Not sure what came of it all, but it certainly provoked strong views on both sides of the debate.
Looks from their website like it is still available:
http://www.rinstitute.org/publication_detail.php?prodid=2
James
I think I’ve mentioned this before, but it seems relevant here and I was reminded of it after attending a conference on ‘public service behaviour’ (PSB). PSB is something that workers in the public sector are thought to possess, often by people who object to private sector style financial incentives coming in an obliterating all the nice PSB. But what is PSB? One answer is that you care about helping people, but if you cared about helping people you could choose to earn a lot of money and then donate to charitable organisations, or pay lots of taxes, rather than working trying to help people yourself. So maybe there’s something about what motivates people in ‘doing good’ jobs that has to do with wanting to do it themselves.
I’m not sure this is terribly insightful, it’s just another way of describing/explaining the resistance to cash on delivery aid you report. I’m not sure whether one would say this tendency is so strong that you ought to give up on cash on delivery aid and go home, because the donors are never going to wear it, for this reason, or whether it simply explains how you have some barriers to over come, which can nonetheless be overcome.
There now follows a cheap point – what would your CoD education donors do if it turned out the recipients were effectively educating their young citizens in creationism, and that homosexuals ought to be executed? It’s not so easy to focus on effectiveness and leave policy to recipients, when policy is what you are being effective at.
I’m an experienced development worker who would love to see pay for performance/cash on delivery implemented and effective. Many of us are sick of all the undue focus on processes and to little focus on results.
But let’s be clear. This is still mostly an untested concept. There are lots of devils in lots of details yet to be discovered. The key area is how you define and measure results. If not defined properly you still end up paying for processes (redefined as results) and not getting outcomes that matter. Reread your own blog on Targets, Owen, and all of those issues you rightly raise describe the risks involved in pay for performance.
There are other issues of attribution. Will donors feel good about paying for results when there is evidence that it had nothing to do with what the government or implementing agency did, but was just good luck? And the opposite case– what if the implementing agency made a serious, best practice effort but didn’t get the desired results due to factors beyond its control– war, environmental disaster, etc.

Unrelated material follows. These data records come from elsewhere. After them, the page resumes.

CH3N(C)CHCH2 adsorbed on Al/Co-terminated CoAl(110); rev-vdW-DF2; smallest bond length between C of the adsorbate and Co of the surface: 1.85 Å; smallest bond length between C of the adsorbate and Al of the surface: 2.43 Å; max. C-N bond length (adsorbate): 1.47 Å; d_C–C of the adsorbed species: 1.34 Å
CH3CH2CO/Co(0001); rev-vdW-DF2; smallest bond length between C of the adsorbate and Co of the surface: 1.87 Å; smallest bond length between O of the adsorbate and Co of the surface: 2.00 Å; adsorbate C–H bond length: 1.10 Å; maximum C–C bond distance in the adsorbate: 1.54 Å; adsorbate C–O bond length: 1.32 Å
SiCl2CH2CHCH2* on Co/Si-terminated CoSi(100); rev-vdW-DF2; smallest bond length between C of the adsorbate and Co of the surface: 2.02 Å; smallest bond length between Si of the adsorbate and Co of the surface: 2.23 Å; maximum C–C bond distance in the adsorbate: 1.52 Å; adsorbate C–Si bond length: 1.91 Å; max. Si-Cl bond length (adsorbate): 2.12 Å
HCO* on Si-terminated CoSi2(111); rev-vdW-DF2; smallest bond length between C of the adsorbate and Co of the surface: 1.86 Å; smallest bond length between C of the adsorbate and Si of the surface: 2.37 Å; smallest bond length between O of the adsorbate and Si of the surface: 1.80 Å; adsorbate C–H bond length: 1.11 Å; adsorbate C–O bond length: 1.32 Å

First-principles data

[PBE+D3(BJ)] tetragonal iron(II) telluride [#129], 2D slab, 3-layer slab: net magnetic moment μ = 0.99 Bohr magnetons per atom
[LDA] manganese selenite (MnSeO₃) [#62], (100) surface, 12.0 Å thick film (remark: not the ground state): net magnetic moment μ = 1.00 Bohr magnetons per atom
[PBEsol] PdIr₃Co₆ [#6]: net magnetic moment μ = 1.07 Bohr magnetons per atom
[LDA] NiCrO4 [C2/m], sheet, 2 layers: net magnetic moment μ = 0.32 Bohr magnetons per atom
[PBE] CrFe₄(100) surface [#12], 11.4 Å thick film (remark: doubtful): net magnetic moment μ = 1.74 Bohr magnetons per atom
[rev-vdW-DF2] 1T-chromium ditelluride: net magnetic moment μ = 0.80 Bohr magnetons per atom [experiment: saturation moment per atom = 0.7 μB (magnetisation)]
[PBE] NiAs-type chromium antimonide(112̄0) surface [#194], 5.9 Å thick film: net magnetic moment μ = 1.52 Bohr magnetons per atom
[PBE] CoFe, thin film exposing the (110) face, around 10 angstroms thick, outermost iron swapped out for silver: net magnetic moment μ = 1.62 Bohr magnetons per atom
[vdW-DF-C09] VSnO₄(100) surface [#65], 13.0 Å thick film: net magnetic moment μ = 0.17 Bohr magnetons per atom
[PBEsol] MnFe₃(010) surface [#65], 7.9 Å thick film (remark: doubtful): net magnetic moment μ = 1.63 Bohr magnetons per atom
[r2SCAN+rVV10] Fe₃Ni₂, thin film exposing the (001) face, ~13 Å thick ({100} of the parent tetragonal lattice): net magnetic moment μ = 1.96 Bohr magnetons per atom
[PBE] CoPt₂Ni(110) surface [#47], 4.4 Å thick film: net magnetic moment μ = 0.92 Bohr magnetons per atom
[PBE] PdNi₂(112̄0) surface [#164], 5.3 Å thick film: net magnetic moment μ = 0.62 Bohr magnetons per atom
[LDA] manganese disulfide (MnS₂) [#205], (001) surface, 5.5 Å thick film: net magnetic moment μ = 0.99 Bohr magnetons per atom
[PBE] MgRuO3 [R3c]: net magnetic moment μ = 0.40 Bohr magnetons per atom
[rVV10] CdFeBr4 [C2/m]: net magnetic moment μ = 0.67 Bohr magnetons per atom
[HSEsol] Sr3Ti2RuO9 [P-3m1]: net magnetic moment μ = 0.13 Bohr magnetons per atom
[LDA] H₄MgMnO₄, 2D slab (remark: not the ground state): net magnetic moment μ = 0.50 Bohr magnetons per atom
[r2SCAN] FeCoB(110) surface [#69], 3.6 Å thick film: net magnetic moment μ = 1.26 Bohr magnetons per atom
[PBE] Fe₅Ni(100) surface [#65], 6.0 Å thick film: net magnetic moment μ = 2.41 Bohr magnetons per atom
[PBEsol] Co4GeSi3 [Pm]: net magnetic moment μ = 0.07 Bohr magnetons per atom
[r2SCAN] CsCl-type MnPd(110) surface, 17.4 Å thick film (remark: not the ground state): net magnetic moment μ = 2.29 Bohr magnetons per atom
[HSE06] Cr₂Si₂TeS₅, 2D slab (remark: not the ground state): net magnetic moment μ = 0.60 Bohr magnetons per atom
[PBEsol] copper (Cu), thin film exposing the (110) face, around 10 angstroms thick, outermost copper swapped out for iron: net magnetic moment μ = 0.79 Bohr magnetons per atom
[r2SCAN] Fe₃Pt₃Sb₂As [#174]: net magnetic moment μ = 0.97 Bohr magnetons per atom
[PBEsol+U] Ni₂HfTiO₆ [#146]: net magnetic moment μ = 0.40 Bohr magnetons per atom
[r2SCAN] CoAl₆, thin film exposing the (001) face, around 13 angstroms thick, outermost aluminum swapped out for titanium: net magnetic moment μ = 0.08 Bohr magnetons per atom
[r2SCAN] trichromium silicide (Cr₃Si) [#225], (110) surface, 6.0 Å thick film (remark: doubtful): net magnetic moment μ = 0.63 Bohr magnetons per atom
[PW91] La₂NiS₄(100) surface [#139], 9.4 Å thick film: net magnetic moment μ = 0.16 Bohr magnetons per atom
[r2SCAN+rVV10] VSn₂S₆ [#12], 2D slab, 1L: net magnetic moment μ = 0.11 Bohr magnetons per atom
[PBEsol] FeCoB₂, thin film exposing the (010) face, approximately 8 Å thick, indexed in the ordered unit cell, with Ni on the outermost Fe sites: net magnetic moment μ = 0.12 Bohr magnetons per atom
[PBE] NbMnGe₄, thin film exposing the (100) face, thickness ≈ 8 Å, indexed as {001} in the underlying tetragonal cell, Si substituted for the outermost Ge: net magnetic moment μ = 0.29 Bohr magnetons per atom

DFT results

[HSE12s] NiCu2Al2, (0001) film, about 10 Å thick (on the ordered crystal's own axes), with Mg for the outermost Al: density of states within about 0.2 eV of the Fermi level = 0.295 states/eV per atom, spin polarisation near the Fermi level = -5.34 %
[LDA] orthorhombic As1 In5 P2 Sb2 (space group No. 44), (100)-oriented surface, 8.7 Å film: electron affinity = 4.13 eV
[HSE06] Cd6SSe4Te (space group Cm), neutral S-on-Se antisite (site 1 of 4), 36-atom cell: theoretical widest gap near the Fermi level = 1.298 eV, theoretical gap between filled and empty levels = 1.298 eV
[r²SCAN+SOC] hexagonal Sr1 Zn5 (space group No. 191), Pd_Zn (6-fold site), 1 in 30: density of states within about 0.4 eV of the Fermi level = 0.381 states/eV per atom
[r2SCAN] Sc6Sn2N (space group Fm-3m), neutral Sc interstitial, 36-atom cell, from the pure elements: formation energy = 4.33 eV
[PBEsol] monoclinic Al1 Ga4 In3 Sb8 (space group No. 8), neutral V_Ga (site 1 of 4), 48-atom cell (remark: doubtful: the moment doesn't fit the electron count, so bands are partly filled on this k-mesh): net spin moment of the cell = 0.605 μB, largest spin moment on one atom = 0.062 μB
[HSE06] orthorhombic Co1 Na2 S2 (space group No. 72), As_S, 1 in 12: density of states within about 0.4 eV of the Fermi level = 0.033 states/eV per atom, spin polarisation near the Fermi level = 98.43 %, net spin moment of the cell = 17 μB, largest spin moment on one atom = 2.441 μB
[LDA] TiCoAl (space group Cmcm): density of states within about 0.4 eV of the Fermi level = 0.829 states/eV per atom
[HSE06] CaAlSiO4F (space group C2/c): mean distance from Si to its 4 nearest neighbours = 1.636 Å
[HSE06+D3(BJ)] orthorhombic Mo2 S8 Ta1 V1 (space group No. 25): density of states within about 0.4 eV of the Fermi level = 0.304 states/eV per atom
[r²SCAN+rVV10] tetragonal Co1 Ni1 Pt4 (space group No. 123), (110)-oriented surface, 7.7 Å film: density of states within about 0.2 eV of the Fermi level = 0.969 states/eV per atom, spin polarisation near the Fermi level = -42.88 %, largest spin moment on one atom = 2.310 μB
[PBEsol] rhombohedral O6 Pb1 Sr2 Zr1 (space group No. 146): electron effective mass = 0.50 electron masses
[r2SCAN] Y5Ag (space group P4/mmm), (110) surface, 5.0 Å film: density of states within about 0.2 eV of the Fermi level = 2.009 states/eV per atom
[r2SCAN] cubic As1 Fe1 Mn1 (space group No. 216) (remark: doubtful): density of states within about 0.4 eV of the Fermi level = 0.731 states/eV per atom, spin polarisation near the Fermi level = 88.66 %, largest spin moment on one atom = 3.534 μB; vs measured: As1 Fe1 Mn1 (Cu2Sb type, P4/nmm): ordered moment = 3.6 μB (for Mn, M(II) site, mainly Mn)
[r2SCAN] SrO2 (space group C2/c), (010) surface, 3.8 Å film: electron affinity = 1.44 eV
[r2SCAN] orthorhombic Cu2 Mn1 S4 Zr1 (space group No. 42), neutral V_Cu, 32-atom cell (remark: doubtful: the moment doesn't fit the electron count, so bands are partly filled on this k-mesh): net spin moment of the cell = 0.724 μB, largest spin moment on one atom = 4.240 μB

Simulation summary

formula & symmetry & system & functional & result & lab value \\
\hline
AgC$_{2}$N$_{3}$ & Pnma & +2% biaxial strain in the (001) plane & DFT (PBEsol) & volume 16 Å³/atom & unstrained AgC2N3 (Pnma): volume = 14.53 Å³/atom (diffraction) \\
CdHgZn5Se7 & R3m & - & MACE-MPA-0+D3(BJ) (machine-learned potential) & lowest optical phonon at the zone centre (negative if imaginary) 17.61 cm⁻¹ & - \\
ZrO2 & P42/nmc & - & DFT (r2SCAN) & volume 11 Å³/atom & volume = 11.13 Å³/atom (diffraction) \\
intermetallic CdAu$_{2}$Al & P4/mmm & - & DFT (PBEsol) & elastic constant C13 117.0 GPa; elastic constant C33 133.0 GPa; elastic constant C44 37.31 GPa; Drude plasma energy (mean over directions) 7.625 eV; Drude plasma energy (in the basal plane) 7.794 eV; Drude plasma energy (along c) 7.276 eV & - \\
Sr$_{3}$Al$_{2}$As$_{4}$ (strontium aluminum arsenide) & C2/c & +1.5% biaxial strain in the (100) plane, other dimensions held & r²SCAN+D3(BJ) & mean electronic relative permittivity 7.964; long-wavelength refractive index (mean over directions) 2.822 & - \\
In$_{3}$AlP$_{3}$As & Amm2 & - & r²SCAN+D3(BJ)-ATM & theoretical smallest direct gap 1.430 eV & - \\
Sn$_{4}$CdTe$_{5}$ (tin cadmium telluride) & I4/m & - & PET-OMat-S (machine-learned potential) & formation energy -0.3 eV/atom & - \\
SrGa$_{2}$O$_{4}$ (strontium gallium oxide) & P2$_{1}$ & - & hybrid DFT (HSE06) & mean electron effective mass 0.38 m_e & - \\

| Crystal | Space group | Theory | Formation enthalpy [eV/atom] |
|---|---|---|---|
| LaMoO4 | C2/c | PBEsol | -2.69 |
First-principles data

1. SiSeS (Ima2): PET-MAD-S 1.6+D3(BJ) (machine-learned potential) E$_{mix}$ (ref. SiSe$_{2}$ and SiS$_{2}$, both C2/c) 6.023 meV/atom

First-principles data

CsCl-type TlLi / r²SCAN / formation energy from the elements: -0.3 eV/atom; vs expt.: formation enthalpy -53.6 kJ/mol, or -0.278 eV/atom (β-brass type, 298 K)
tetragonal Na₂RbPO₄ (I-42m, tetragonal) / HSE06 / calculated min. direct gap: 6.21 eV
hexagonal Ga₂NiCa₃Ge₃ (P-62m, hexagonal) / PBE / volume per atom: 21 Å³ per atom
tetragonal LuLiCl₄ (I4₁/a, tetragonal) / r2SCAN+D4 / formation energy from the elements: -2.4 eV/atom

Simulation summary

Compound	Space group	measured	Method	Remark	Result
trigonal AsB3NP	P3m1, #156	-	PET-OMAD-S (machine-learned potential)	-	elastic modulus C44 128.1 GPa; isotropic Poisson ratio (VRH) 0.239; empirically predicted hardness H_V 16.89 GPa; longitudinal sound velocity v_l (polycrystalline) 8.947 km s⁻¹; transverse wave speed c_T in a polycrystalline solid 5.242 km s⁻¹; Debye temperature Θ_D from the average sound velocity 793.8 K
rhombohedral intermetallic PtCu2Co2	R3m, #160	-	EAM (force field)	-	elastic modulus C44 45.56 GPa; isotropic Poisson ratio (VRH) 0.350; longitudinal sound velocity v_l (polycrystalline) 4.247 km s⁻¹; transverse wave speed c_T in a polycrystalline solid 2.039 km s⁻¹; Debye temperature Θ_D from the average sound velocity 297.4 K
face-centered cubic gold	-	C44 42 GPa (fcc, 298 K), Poisson's ratio 0.42 (hard drawn), longitudinal speed of sound 3280 m/s (fcc, 293 K), transverse speed of sound 1.19 km/s (polycrystal), Debye temperature 162 K (fcc)	PBE	-	elastic modulus C44 39.45 GPa; isotropic Poisson ratio (VRH) 0.420; longitudinal sound velocity v_l (polycrystalline) 3.103 km s⁻¹; transverse wave speed c_T in a polycrystalline solid 1.149 km s⁻¹; Debye temperature Θ_D from the average sound velocity 147.6 K
tetragonal BCuGaS4	I-4, #82	-	MACE-MPA-0 (machine-learned potential)	-	elastic modulus C44 32.86 GPa
rhombohedral zinc tin nitride (ZnSnN2)	R3m, #160	-	PET-MAD-S 1.6 (machine-learned potential)	-	elastic modulus C44 52.41 GPa
hexagonal close-packed zinc	-	C44 38.3 GPa (hcp), Poisson's ratio 0.25 (298 K), longitudinal speed of sound 4114 m/s (hcp, polycrystal), transverse speed of sound 2421 m/s (293 K, rolled), Debye temperature 240 K (hcp, calorimetric)	MACE-MPA-0 (machine-learned potential)	-	elastic modulus C44 17.57 GPa; isotropic Poisson ratio (VRH) 0.322; longitudinal sound velocity v_l (polycrystalline) 3.440 km s⁻¹; transverse wave speed c_T in a polycrystalline solid 1.765 km s⁻¹; Debye temperature Θ_D from the average sound velocity 237.6 K
BaZnBiF	P4/nmm	-	PET-MAD-S 1.6+D3(BJ) (machine-learned potential)	doubtful: the cell is unstable against strain in DFT	elastic modulus C44 21.01 GPa; isotropic Poisson ratio (VRH) 0.277; longitudinal sound velocity v_l (polycrystalline) 3.046 km s⁻¹; transverse wave speed c_T in a polycrystalline solid 1.691 km s⁻¹; Debye temperature Θ_D from the average sound velocity 192.9 K
trigonal ordered In0.5Ga0.5N	P3m1, #156	-	BLYP	-	elastic modulus C44 61.16 GPa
Calculated properties

| Crystal | Space group | Case | Method | Remark | Result |
|---|---|---|---|---|---|
| GeSb4Se7 | P-3m1 | - | r²SCAN | - | calculated band gap 0.2 eV |
| CH7N7O4 | Pc | - | HSE06+D3 | doubtful | hole mass (harmonic mean over directions) 4.704 m_e |
| silicon diselenide (SiSe2) | Ibam | [100] axis strained uniaxially by +1.5% | SCAN0 | - | calculated smallest direct gap 3.997 eV |
| FeCaSrGeO6 | I-4m2 | - | r²SCAN | - | net moment 0.4 μB/atom |
| ordered AlP0.5As0.5 | R3m | - | PBEsol | doubtful: it relaxed to a cell whose proportions differ from the given one's by over 8% | volume 22 Å³/atom |
| Cu3AsS4 | P-43m | (111) in-plane biaxial strain of -2% | PET-MAD-S 1.6 (machine-learned potential) | - | energy relative to the unstrained cell 6.666 meV/atom; mean in-plane stress, positive in tension -3.043 GPa |
| intermetallic Sc4IrNi2Zn | R-3m | - | r²SCAN | - | lattice constant a 4.541 Å; lattice constant c 22.38 Å; density 6.914 g/cm³; mean distance to the nearest neighbour 2.750 Å; shortest distance from Sc to its first shell of neighbours 2.738 Å; longest distance from Sc to its first shell of neighbours 3.289 Å |
| barium strontium vanadium oxide (Ba3SrV2O8) | Amm2 | - | r²SCAN | - | density of states within about 0.4 eV of the Fermi level 0.268 states/eV per atom; spin polarisation near the Fermi level 97.85 %; largest spin moment on one atom 1.029 μB |
| Hf3TaMn4 | P4/mmm | - | TM | doubtful: it includes the strain energy of another functional's geometry | energy of formation -0.2 eV/atom |
| PtPd2Y3Li3Si3 | Cc | - | PET-OMAD-S (machine-learned potential) | - | transverse speed of sound in a polycrystal 2.084 km/s; elastic Debye temperature 275.5 K |
| L12 titanium trialuminide | Pm-3m | - | HSE06 | - | volume 15 Å³/atom |
| SrSbO3 | C2/m | - | SevenNet-l3i5 (machine-learned potential) | without LO-TO splitting | top optical phonon 579 cm-1 |
| copper mercury tin telluride (Cu2HgSnTe4) | I-42m | [001] axis strained uniaxially by +2.4% | r²SCAN | - | mean transverse strain -0.918 % |
| C14H16N2Se6 | P-1 | pressurized to 4 GPa | HISS | - | mean electron mass 1.31 m_e |
| ScAg2Zn | Fm-3m | - | mBEEF | - | density of states within about 0.2 eV of the Fermi level 0.568 states/eV per atom; mean Fermi velocity 5.758 10⁵ m/s |
| GeH2ClI | Pna2_1 | - | r²SCAN+rVV10 | - | volume 23 Å³/atom |
| intermetallic Ag3Cu3Sn2 | Pmmm | - | PBEsol | - | volume 16 Å³/atom |
| iridium silicide (Ir2Si) | P-62m | - | MS-B86bl | - | volume 14 Å³/atom |
| lead manganese tungsten oxide (PbMnWO6) | P312 | with the lattice vectors of BaMnWO6 | PBEsol+DMFT | - | largest lasting moment of a d shell in the paramagnet 2.972 μB; largest instantaneous moment of a d shell 3.172 μB |
| calcium hydride (CaH2) | Fm-3m | - | LDA | - | energy relative to the P63/mmc structure 16.16 meV/atom |
| ScInLi2SSe3 | P1 | - | r²SCAN | - | energy of formation -1.4 eV/atom |
| Na2Ba2Te2Se | C2/m | - | HSE06 | - | calculated band gap 2.7 eV |
| rubidium beryllium arsenide (RbBe4As3) | P4/mmm | - | PBEsol | - | elastic constant C33 73.10 GPa; elastic constant C44 28.77 GPa; Poisson's ratio (Hill average) 0.218; longitudinal speed of sound in a polycrystal 4.784 km/s; transverse speed of sound in a polycrystal 2.871 km/s; elastic Debye temperature 363.4 K |
| Ba2HfOS3 | Immm | - | HSE06 | - | longest distance from O to its first shell of neighbours 2.057 Å |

Computed values

We ran HSE06 hybrid DFT on a neutral O self-interstitial in rhombohedral BaNiSe$_{2}$O$_{8}$ (R-3, No. 148) (vs. pure elements, 36 atoms/cell) and found that its formation enthalpy is 2.53 eV.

SevenNet-0 (machine-learned potential) predicts that In3Na5O4 [I4/mmm, No. 139] has a heat of formation of -0.99 eV/atom.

| compound | symmetry | system | functional | remark | result | lab value |
|---|---|---|---|---|---|---|
| L12 MnNi3 | Pm-3m | +1.6% isotropic strain within the (001) plane | HSE12s | - | density of states within about 0.2 eV of the Fermi level 0.353 states/eV per atom; spin polarisation near the Fermi level -22.49 %; largest spin moment on one atom 4.272 μB | unstrained MnNi3 (Pm-3m): ordered moment 3.18 μB (for Mn, ordered alloy, average Mn moment) |
| VPt2Ni2 | C2/m | - | HSE06 | - | density of states within about 0.2 eV of the Fermi level 0.693 states/eV per atom | - |
| Sn3Ge5 | P-4m2 | +1.5% biaxial strain in the (110) plane, other dimensions held | PBEsol | - | density of states within about 0.2 eV of the Fermi level 0.080 states/eV per atom; energy relative to the unstrained cell 4.694 meV/atom; mean in-plane stress, positive in tension 1.764 GPa | - |
| CaPtCu2 | R3m | - | r2SCAN | - | density of states within about 0.2 eV of the Fermi level 0.352 states/eV per atom; mean Fermi velocity 6.794 10⁵ m/s | - |
| SnGeSi | P-3m1 | +4.5% biaxial strain in the (0001) plane | rSCAN | - | density of states within about 0.2 eV of the Fermi level 0.056 states/eV per atom | - |
| Nb3Pd2 | I4/mmm | +3% biaxial strain in the (001) plane, other dimensions held | optB88-vdW | - | density of states within about 0.2 eV of the Fermi level 0.882 states/eV per atom | - |
| Zr2S3Se | P3m1 | - | optB86b-vdW | - | density of states within about 0.2 eV of the Fermi level 0.263 states/eV per atom | - |
| TiNbMn2 | P4/mmm | - | r2SCAN+SOC | - | density of states within about 0.2 eV of the Fermi level 0.555 states/eV per atom; largest spin moment on one atom 0.838 μB; largest orbital moment on one atom, in size 0.013 μB | - |
| YTiGe | P4/nmm | lattice fixed to that of YZrGe | WC | - | density of states within about 0.2 eV of the Fermi level 1.062 states/eV per atom | - |
| Ga2Al2PN3 | R3m | - | PBEsol | - | density of states within about 0.2 eV of the Fermi level 0.109 states/eV per atom | - |
| NbMnRuIr | F-43m | - | vdW-DF-cx | - | density of states within about 0.2 eV of the Fermi level 0.371 states/eV per atom; mean Fermi velocity 4.094 10⁵ m/s; spin polarisation near the Fermi level 24.37 %; largest spin moment on one atom 3.796 μB | - |
| TaW | P4/nmm | - | r2SCAN | - | density of states within about 0.2 eV of the Fermi level 0.623 states/eV per atom; mean Fermi velocity 6.917 10⁵ m/s; shear modulus (Hill average) 98.88 GPa; Young's modulus (Hill average) 262.6 GPa; elastic constant C11 410.2 GPa; elastic constant C12 186.1 GPa | - |
| ZrVW2N2 | Amm2 | - | optPBE-vdW | - | density of states within about 0.2 eV of the Fermi level 0.619 states/eV per atom | - |
| Ti2Pt2NiCuAl2 | P-4m2 | -3% [001] uniaxial strain | HSE06 | - | density of states within about 0.2 eV of the Fermi level 0.387 states/eV per atom; energy relative to the unstrained cell 1.312 meV/atom; uniaxial stress, positive in tension -0.846 GPa | - |
| AlBNP | Pmm2 | - | rSCAN | - | density of states within about 0.2 eV of the Fermi level 0.152 states/eV per atom; mean Fermi velocity 8.884 10⁵ m/s | - |
| Zr4P2Se3S | Pm | -2.25% axial strain along [100] at fixed cross-section | rVV10 | doubtful | density of states within about 0.2 eV of the Fermi level 0.359 states/eV per atom | - |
Computed values

the strontium hydride (110) surface in Fm-3m (d_slab = 8.3 Å) was studied in r2SCAN, where its E_vac − E_CBM equals 1.6 eV.
Within PBEsol, the α-magnesium (0001) surface (d_slab = 10.3 Å) (remark: doubtful) is found to have a density of states N(E) averaged over approximately EF ± 0.2 eV of 0.485 states/eV per atom.
Neutral Mo_W in ordered Mo0.5W0.5O3 in P4mm (32 atoms per supercell, pure elements as reference) was studied in WC (remark: doubtful: it includes the strain energy of another functional's geometry), where its formation energy equals 0.8 eV.
A (11-20) slab of ordered Mg0.5Zn0.5Se (thickness ≈ 8 Å, indexed as {110} in the underlying cubic cell) was studied in PBEsol, where its a-axis lattice constant equals 7.074 Å, its cell parameter along the b axis equals 7.114 Å, its mean nearest-neighbor separation equals 2.433 Å and its thickness between the outermost atoms equals 6.717 Å.
The (010) surface of AlBN2 in Cm (5.3 Å film) was studied in PBEsol, where its E_vac − E_CBM equals 3.2 eV.
Within r2SCAN+D3(BJ), the (001) surface of rock-salt BaSe in Fm-3m (13.3 Å film) is found to have an E_vac − E_VBM of 4.4 eV. As measured, BaSe (cubic, Fm-3m) has an ionisation energy of 4.7 eV (298 K, photoelectric threshold).
Within PBE, the cristobalite-like germanium diselenide (110) surface in I-42d (d_slab = 8.2 Å) is found to have an E_vac − E_VBM of 5.6 eV.
Sb_Te (next to 3 W) in TaTe4W in P-6m2 (1 in every 16 substituted) was studied in LDA (remark: doubtful: the average over energy may be far from the value at the Fermi level itself, and can even change the other way), where its density of states N(E) averaged over approximately EF ± 0.4 eV equals 0.521 states/eV per atom.
Within PBEsol, PdRu in P4/mmm is found to have a volume per atom of 14 Å3/atom.
N3TiVZr in P3m1 was studied in TPSS, where its density of states N(E) averaged over approximately EF ± 0.4 eV equals 0.541 states/eV per atom.
Within AM05, Si_Al (next to 6 Al, 2 Ni and 3 Pt) in Al3NiPt in Cm ((11-20)-oriented, in-plane biaxial strain of -0.5%, 1 of 18 sites doped) is found to have a density of states N(E) averaged over approximately EF ± 0.4 eV of 0.232 states/eV per atom.
Neutral Va_Co (site 1 of 2) in Co3LiO6 in C2/m (30 atoms per supercell, pure elements as reference) was studied in PBEsol (remark: doubtful), where its formation energy equals 4.1 eV.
Simulation summary

BaAl2TiO6 in R3 (R3 order with 67% unlike pairs) was studied in MACE-MPA-0 (machine-learned potential), where its formation enthalpy equals -3.1 eV atom⁻¹.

Jeff – I agree with this – especially that it is untested and that the devil is in the detail. I think we should test it. (Some of the points you raise are partly addressed in my response to the CAFOD brief.
Isn’t there a questionable logic to this – if you are targeting aid towards the governments that produce the best results, doesn’t that miss out those most in need?
Owen replies:
Kate – CAFOD made a similar point in their brief on Cash on Delivery aid. Take a look at their brief, and my response, here.
My view is that we need a simple mechanism (like Cash on Delivery, though it needs to be tested) that funnels aid to governments that can use it well, with the minimum of hassle and interference from outside; and a different funding mechanism for governments that cannot, or will not, provide services to the poor. In the latter case, it is unlikely that providing them with a lot of money will do the trick – that’s rather like pushing on a piece of string. For them, the interventions might not involve a lot of money, but some combination of support for civil society and capacity building (though done well, unlike most capacity building in development). Giving a lot of money to governments that don’t deliver deprives the citizens of countries that could use the money of services, while doing little if anything for the citizens of the country that can’t or won’t deliver.